Democrats agreed with the ABA’s concerns over Walker, whose course load includes seminars like Lawyering Skills I and II. “There have got to be more qualified Republican attorneys in America than the ones we’re seeing before this committee,” said Senate Judiciary member Dick Durbin. Ranking member Dianne Feinstein added a qualitative critique: “He has opposed the ability of federal agencies to adopt critical health and safety protections for workers and the environment, and he has argued that the FBI should not be independent of the president.” Walker has also been criticized for his defense of Brett Kavanaugh, conducting over 70 interviews in which he challenged the account of Christine Blasey Ford. Civil rights attorney and Obama administration alum Leslie Proll said that Walker got the nomination because “he went to bat for Kavanaugh.”
Walker isn’t the first unqualified candidate put forward by the Trump administration. As HuffPost notes, Senate Republicans have confirmed four lifetime federal judges who were deemed unqualified by the ABA, including one guy who just couldn’t write well:
They include U.S. Circuit Judge Leonard Steven Grasz, who the ABA concluded was “unable to separate his role as an advocate from that of a judge” given his strong anti-LGBTQ and anti-abortion views; U.S. District Judge Charles Goodwin, who the ABA said lacked the ability to fulfill the demands of a federal judge given his frequent absence from the courthouse in his former role as a magistrate judge; and U.S. Circuit Court Judge Jonathan Kobes, who the ABA found “was unable to provide sufficient writing samples of the caliber required” of a circuit judge.
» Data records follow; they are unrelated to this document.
[r²SCAN+rVV10] Si0.5Ge0.5(100)-(2×1), with one H on each dimer atom, etch step (*Ge)(*GeH)(*Si)SiH + HCl(g) → (*Ge)(*Si)SiHCl + *GeH2 (HCl breaking the Si-Ge dimer bond), at a site where one Si atom starts bonded to H at 1.49, Si at 2.36, Ge at 2.40, Ge at 2.45 Å, 1.22 nm² cell (remark: not checked against measurements; one random arrangement of the alloy): E_ads before reaction (negative = bound) = -0.16 eV, reaction energy from the separated reactants to the product = -0.89 eV
[r²SCAN+rVV10] a-SiO2 (4.1 OH/nm²), reaction O-[C4H12NSi]* + AlMe2(OiPr) → O-AlMe(OiPr)* + [C4H12NSi]Me (AlMe2(OiPr) = isopropoxodimethylaluminium) at a full inhibitor layer of bis(dimethylamino)dimethylsilane (bound by SiMe2(NMe2)2 + H* → SiC4H12N* + C2H7N; 2.1 per nm²), in-plane cell area 1.45 nm² (remark: not checked against measurements; one patch of a glass that a learned potential made; the slab has a lower form): transition-state energy relative to the separated reactants = 0.59 eV, surface reaction barrier starting from the adsorbed state = 2.03 eV, adsorbed-product state energy with respect to the isolated reactants = -1.56 eV, reaction energy including product desorption, relative to the separated reactants = -0.29 eV
[rev-vdW-DF2] F in place of one Ru atom 2.3 Å below the stepped Ru(10-15) surface (remark: metastable, as the impurity lies over 1 eV lower away from the site): perpendicular height of fluorine measured from the outermost atoms of the clean surface = -2.98 angstrom, deviation of the fluorine atom from the regular lattice position = 0.74 angstrom, F–Ru NN distance = 2.14 angstrom, atoms-in-molecules (AIM) charge of fluorine = -0.66 e, greatest distance moved by a host atom = 0.16 angstrom
[HSE06-D3//r²SCAN+rVV10] H2O adsorbed on GaAs(110) with one OH on each top Ga and one H on each top As, molecularly adsorbed at 0.74 per nm² (remark: not checked against measurements; the surface is metastable, as it has a lower form; at best metastable, as a reacted form is lower in r2SCAN+rVV10): adsorption energy, defined as E(adsorbate/surface) − E(surface) − E(free adsorbate) = -0.68 eV
[PBE0-D3(BJ)] gas-phase reaction SiCl3(Me-amd) → SiCl3 + Me-amd, Me-amd: N,N'-dimethylacetamidinato (remark: not checked against measurements): ΔH_diss(298 K) of the bond = 406.7 kJ/mol, reaction entropy at 298 K and 1 bar = 200 J/(mol K)
[rev-vdW-DF2] sublimation 1/2 Ga2(C8H18As)2(Et)4(s) → GaAsC12H28(g) (C8H18As has SMILES CC(C)(C)[As-]C(C)(C)C), molecular crystal, SG P2/c, 2 f.u./primitive cell, hypothetical packing modeled on the In analog (remark: this method missed its lab check on differences between like compounds; probably too high, as the crystal has no thermal expansion or disorder): molar sublimation entropy Δ_subS_m(298 K, 1 bar) = 260 J/(mol K)
[detailed balance with unit sticking on optB88-vdW//rev-vdW-DF2] CH3CHNCH3(ads) on Cu(111) (remark: the same calculation in rev-vdW-DF2 missed its lab check on binding energies): desorption rate constant at 200 °C, log10(k/s⁻¹) = 8.6, desorption rate constant at 300 °C, log10(k/s⁻¹) = 9.9, desorption rate constant at 400 °C, log10(k/s⁻¹) = 10.8
[r²SCAN+rVV10] benzotriazole adsorbed on Si(100)-(2×1), with one Cl on each dimer atom, molecularly adsorbed at 0.85 per nm²: E_def(surface) = 0.01 eV, deformation energy of the adsorbate = 0.00 eV, interaction term of the adsorption energy, with adsorbate and surface in their deformed geometries = -0.42 eV, non-local dispersion part of the adsorption energy = -0.28 eV
[HSE06] freestanding 2H-WS2 (monolayer, 2% biaxial compressive strain) with one S interstitial inside the sheet (remark: a further charge may be stable): q at EF = E_VBM + Eg/2 = 0.00 e, stable charge state, max. = 1 e, lowest stable charge state = -1 e
[ωB97M-V//r²SCAN+rVV10] β-ZrF4(-111), reaction Zr* + 4 F* + 2 SiBr4(g) → Zr vacancy + ZrF2Br2(g) + 2 SiFBr3(g) at a top Zr atom (originally bonded to 6 F), 1.80 nm² cell (remark: r2SCAN+rVV10 missed its lab check on which materials etch): ΔE_overall per atom removed = 2.10 eV
[transition-state theory with Eckart tunneling on ωB97M-V//ωB97X-D3(BJ)] the gas-phase ligand exchange TiF4 + AlH3 → TiHF3 + AlH2F (remark: not checked against measurements; in ωB97M-V at 300 °C it's limited by collisions, so only an upper bound; overstated, as the saddle lies below the reactants): log10 k at 100 °C (high-pressure limit, k in cm³ molecule⁻¹ s⁻¹) = -9.4, log10 k at 200 °C (high-pressure limit, k in cm³ molecule⁻¹ s⁻¹) = -9.3, log10 k at 300 °C (high-pressure limit, k in cm³ molecule⁻¹ s⁻¹) = -9.3, log10 k at 400 °C (high-pressure limit, k in cm³ molecule⁻¹ s⁻¹) = -9.4
[RPBE ΔSCF on r²SCAN+rVV10 geometries] clean Mo(110), C atom (bonded to H and 2 C, and to Mo of the surface; C-C 1.43 to 1.46 Å, C-surface Mo 2.21 Å; one of 3 alike) of intact adsorbed benzene, adsorbed at a surface density of 0.89 × 10¹⁴ per cm² (remark: its lab check passed, but had no case like this): C 1s XPS peak position on a Fermi-referenced binding-energy scale calibrated with one measured line = 283.97 eV
[ωB97X-D3(BJ)] gaseous GeClBr3⁺, doublet, cation of: tribromochlorogermane: largest ∠Br–Ge–Cl = 118 deg
[DD-PBE0 on HSE06 geometries] monoclinic zirconium dioxide, Zr-site Fe, charge 0, spin 2, about C1 symmetry, nucleus: Fe with 6 O at 1.82 to 2.31 Å, part of the defect and with the most spin (remark: the ground state is unsure): Voronoi atomic spin population ρ = 3.651 electrons
[r²SCAN-D4//ωB97X-D3(BJ)] the gas-phase dissociation CF3COOH → CF3CO2 + H, parent molecule: trifluoroacetic acid (remark: not checked against measurements): ΔE_diss(0 K) = 4.40 eV
[r²SCAN with a full core hole] amorphous InGaZnO4, O atom (neighbours Zn at 1.97 Å (which has 4 O), Zn at 2.04 Å (3 O), Zn at 2.07 Å (4 O), In at 2.13 Å (5 O); 2.78 Å from the defect) at an O vacancy (charge 0; the missing O was bonded to 1 Ga and 2 Zn; nearest metals Zn at 1.6 Å, Ga at 1.7 Å, Zn at 1.8 Å, Zn at 2.7 Å and Zn at 3.3 Å) (remark: such values missed their lab check; a learned potential made the glass): O K-edge XAS onset shift vs. the same atom in the defect-free structure = 0.06 eV, change in oxygen K-edge X-ray absorption centroid energy from that of the same atom without the defect = -0.07 eV
[scalar-relativistic LDA] molybdenum–antimony neutral-atom pair in isolation, b = 0 trajectory on the lowest electronic state found, as a function of relative translational energy (remark: not checked against measurements): r_min(E = 1 eV) = 1.928 angstrom, r_min(E = 3 eV) = 1.862 angstrom, r_min(E = 10 eV) = 1.714 angstrom, r_min(E = 30 eV) = 1.504 angstrom, r_min(E = 100 eV) = 1.214 angstrom, r_min(E = 300 eV) = 0.950 angstrom
[r²SCAN+rVV10] a-SiN:H with 20 at.% H (Si44N62H26 model), one NH3 molecule, at the bottleneck of one simulation cell, within a ring of 6 Si and 6 N, centered 2.03 Å from the nearest atom of the unperturbed glass, shortest contact H···N 1.49 Å (remark: the glass is a bond-switching model; for the intact gas, which may also react with the glass; a lower path may be missing): hop length = 3.0 angstrom, largest net host-atom displacement for the hop across the barrier = 0.9 angstrom, activation energy for that single hop out of the shallower well (coarser computational settings) = 0.80 eV, diffusion barrier of that individual hop from its more stable site, with coarser settings = 2.59 eV
[r²SCAN-D4//ωB97X-D3(BJ)] the gas-phase dissociative ionization e⁻ + LaOCl → LaCl⁺ + O + 2 e⁻ (remark: not checked against measurements): 0 K thermochemical threshold energy = 13.35 eV
[LAK on r²SCAN geometries] GaN (space group P63mc) doped with 1.2×10²¹ cm⁻³ Ge (2.78% of the Ga sublattice), periodic neutral impurities, r2SCAN lattice of the undoped host, spin-orbit coupling neglected (remark: not checked against measurements): band velocity at the Fermi surface normalized to the undoped band's (corrected for the dopant array's band folding) = 1, unfolded spectral weight at the Fermi wave vector kF = 96 %, Ge contribution to the band at the Fermi level = 3.1 %, pre-doping band weight on the replaced atom at EF = 1.0 %
[r²SCAN + Boltzmann transport] Al-terminated C15 Al2Lu(100) with a flat, clean surface, primitive surface unit cell (remark: this method missed its lab check on pure metals): drift-momentum loss fraction 1 − p on electron scattering (specular = 0) = 0.349, resistivity increase due to surface scattering times film thickness, per surface, for thick films, averaged over the direction of current flow = 8.51 μΩ cm nm, surface-scattering resistivity × thickness per surface of a thick film, for transport along the more conductive of two perpendicular surface axes = 7.84 μΩ cm nm, additional resistivity × thickness (Δρ·t) due to one surface of a thick film, with current flowing along the higher-resistance of two perpendicular surface axes = 9.20 μΩ cm nm, unrelaxed 1 − p, with p the Fuchs specularity parameter (0 for specular reflection) = 0.362, excess resistivity × film thickness per surface, thick-film limit, assuming completely diffuse surface scattering = 24.40 μΩ cm nm
[r²SCAN+rVV10] non-centrosymmetric orthorhombic ZrO2 (Pca2_1) with a cation-site Al fraction of 12.5%, a compensating O-site vacancy fraction of 3.12% and the dopants filling neighbouring cation sheets one at a time perpendicular to the a direction, unstrained Zr28Al4O62 supercell (remark: the polar phase is strongly distorted): average Born effective charge of Al = 3.32 e, average Born effective charge of Zr = 5.29 e, average Born effective charge of O = -2.60 e
[PBEsol + Landauer transport] [1-100](11-27) symmetric tilt GB (tilt axis, then GB plane) in hcp Ti (remark: the same calculation in r2SCAN missed its lab check; a lower structure may exist; may depend on the cell's size; its magnetic state is unsure): areal resistance = 3.29 fΩ m², mean electron reflectance = 69.8 %, Landauer G/A = 0.2120 ×10¹⁵ S/m²
[harmonic transition-state theory on RPBE//rev-vdW-DF2] reaction Ta(N(CH3)2)3(NH3)* → Ta(HN(CH3)2)(N(CH3)2)2(NH2)* on N-terminated ε-TaN(10-11): log10 k_fwd (s⁻¹) at 200 °C = 5.5, log10 k_fwd (s⁻¹) at 300 °C = 6.9, log10 k_fwd (s⁻¹) at 400 °C = 7.8, log10 kr (s⁻¹) for the reverse reaction at 300 °C = 5.8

Walker’s passage through the Senate Judiciary on Thursday is a reminder of why Establishment Republicans are willing to sit through dueling scandals in Turkey and Ukraine: to remake the federal judiciary in their own likeness for decades to come. As of publication, Trump has appointed two judges to the Supreme Court, 43 to the U.S. Court of Appeals, and 109 to U.S. District Courts.